Open-ended compartment of dwelling range, viewed from the north-west

Structure 4 is at the north-west end of the dwelling range and appears to have been an open-ended byre or perhaps a store for peat.

text text

The house at the centre of the dwelling range, viewed from the west (left), with its doorway (right)

Structure 5 is at the centre of the dwelling range and, as there is an obvious doorway facing southwards, this was a dwelling house. The walls and gable ends are fairly intact, but there is no sign of a fireplace. The tenants were cleared from Achmark-more in 1789 and the house probably was in use right up until this date.

text text

The third compartment of the dwelling range viewed from the east (left) and its doorway (right)

Structure 6 is a separate compartment at the south-east end of the dwelling range. As its doorway is facing north, this would appear to be a small store, possibly for tools as it is right beside a small enclosure.


The dwelling range viewed from the north with the head dyke on the right and the peninsular enclosure on the left

The ground beyond the south-east end of the dwelling range forms a small peninsular or ridge, and this was enclosed with a surrounding wall.

text text

The corn-drying kiln at lower Achmark-more with the silver birch tree growing out of the kiln bowl

On the slope in front of the dwelling range there is a fine example of a corn-drying kiln. It is unusual to have two corn-drying kilns for a single homestead, and it does not appear that one was a replacement for the other. One explanation might be related to the families linked to Achmark-more.
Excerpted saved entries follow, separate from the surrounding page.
Si 1.437 14.148 14.36
Si 4.315 14.144 14.374
Si 7.167 14.129 14.402
Si -4.316 14.153 14.375
Mo 0.094 1.719 14.493
N 8.652 3.332 14.85
N 7.214 5.83 14.849
N 10.088 5.829 14.85
N 5.77 8.324 14.849
N 8.65 8.319 14.849
N 11.531 8.322 14.85
N 4.375 0.837 14.853
N 7.221 0.833 14.856
N 10.072 0.831 14.856
N 12.906 0.826 14.864
N 5.787 3.335 14.854
N 11.519 3.333 14.854
N 14.395 3.334 14.877
N 2.925 3.353 14.911
N 4.34 5.841 14.854
N 12.965 5.834 14.854
N -1.471 5.896 14.869
N 1.471 5.868 14.853
N -2.89 8.341 14.859
N 0.002 8.336 14.863
N 2.89 8.334 14.856
N -4.313 10.805 14.859
N -1.439 10.822 14.861
N 1.439 10.82 14.86
N 4.314 10.804 14.856
N 7.205 10.806 14.854
N 10.093 10.808 14.854
N -5.721 13.256 14.869
N -2.871 13.312 14.863
N -0.001 13.314 14.86
N 2.868 13.308 14.862
N 5.727 13.261 14.864
N 8.643 13.297 14.876
N 15.641 0.708 14.992
N 1.676 0.672 15.083
N -0.021 3.613 15.083

A slab (Mo37N144Si71, charge -1, net moment 1 μB), relaxed in HSE06:
252
Lattice="17.2989 0 0 -8.6494 14.9813 0 0 0 23" pbc="T T F"
N 1.444 0.831 7.943
N 4.324 0.831 7.945
N 7.207 0.832 7.941
N 10.093 0.832 7.942
N 12.975 0.832 7.947
N 15.855 0.831 7.945
N 0 3.332 7.945
N 2.881 3.328 7.949
N 5.764 3.328 7.941
N 8.65 3.329 7.936
N 11.536 3.329 7.944
N -1.441 5.826 7.947
N 1.44 5.826 7.946
N 4.323 5.824 7.94
N 7.207 5.825 7.931
N 10.092 5.825 7.933
N 12.976 5.823 7.944
N -2.882 8.321 7.942
N 0 8.321 7.946
N 2.882 8.322 7.94
N 5.766 8.323 7.934
N 8.65 8.324 7.931
N 11.533 8.323 7.936
N -4.325 10.82 7.941
N -1.442 10.819 7.943
N 1.442 10.82 7.943
N 4.325 10.821 7.94
N 7.208 10.823 7.94
N 10.091 10.822 7.941
N -5.766 13.317 7.945
N -2.884 13.317 7.945
N 0 13.317 7.943
N 2.885 13.318 7.946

In the early 1700s Alexander Stewart held the wadsett for Inverslanie, but farmed Achmark-more with his brother Malcolm. Both men were involved in the Earl of Marr's 1715 Jacobite rebellion during which Malcolm Stewart was taken prisoner after the surrender of Preston, while Alexander Stewart was captured at the battle of Sheriffmuir. Alexander was pardoned and he returned to Achmark-more, but his brother was sent to Virginia as an indentured servant and probably didn't return. As a result, Malcolm's part of Achmark-more may have been lease to a tenant by Alexander Stewart of Inverslanie, who decided that his family were not going to share his corn-drying facilities with any tenant.

text text

Entrance to the fire box and flue (left) and the kiln bowl (right)

There are a lot of fallen stones in front of the kiln which suggests that, like the other kiln, there had been a stone built kiln barn in front. The fire box and flue are quite still in good condition and, although the bottom of the kiln bowl is filled with an accumulation of earth and weeds, the bowl itself is in excellent condition except where a silver birch is growing out from the side.

text text

Site of a possible retting pool (left), with an aerial photograph showing the direction of water flow, past and present (right)

To the north-west of the lower settlement aerial photography shows a circular structure which may have been a retting pool. At the present time the water from the upper retting pool runs through the remains of the lazy beds in a dug channel and goes over an embankment before entering the Allt Mhairc. However there is a wide green channel below the lazy beds which ends in a small fan or delta. If this was the original water-course, then water could easily have been diverted into the pool.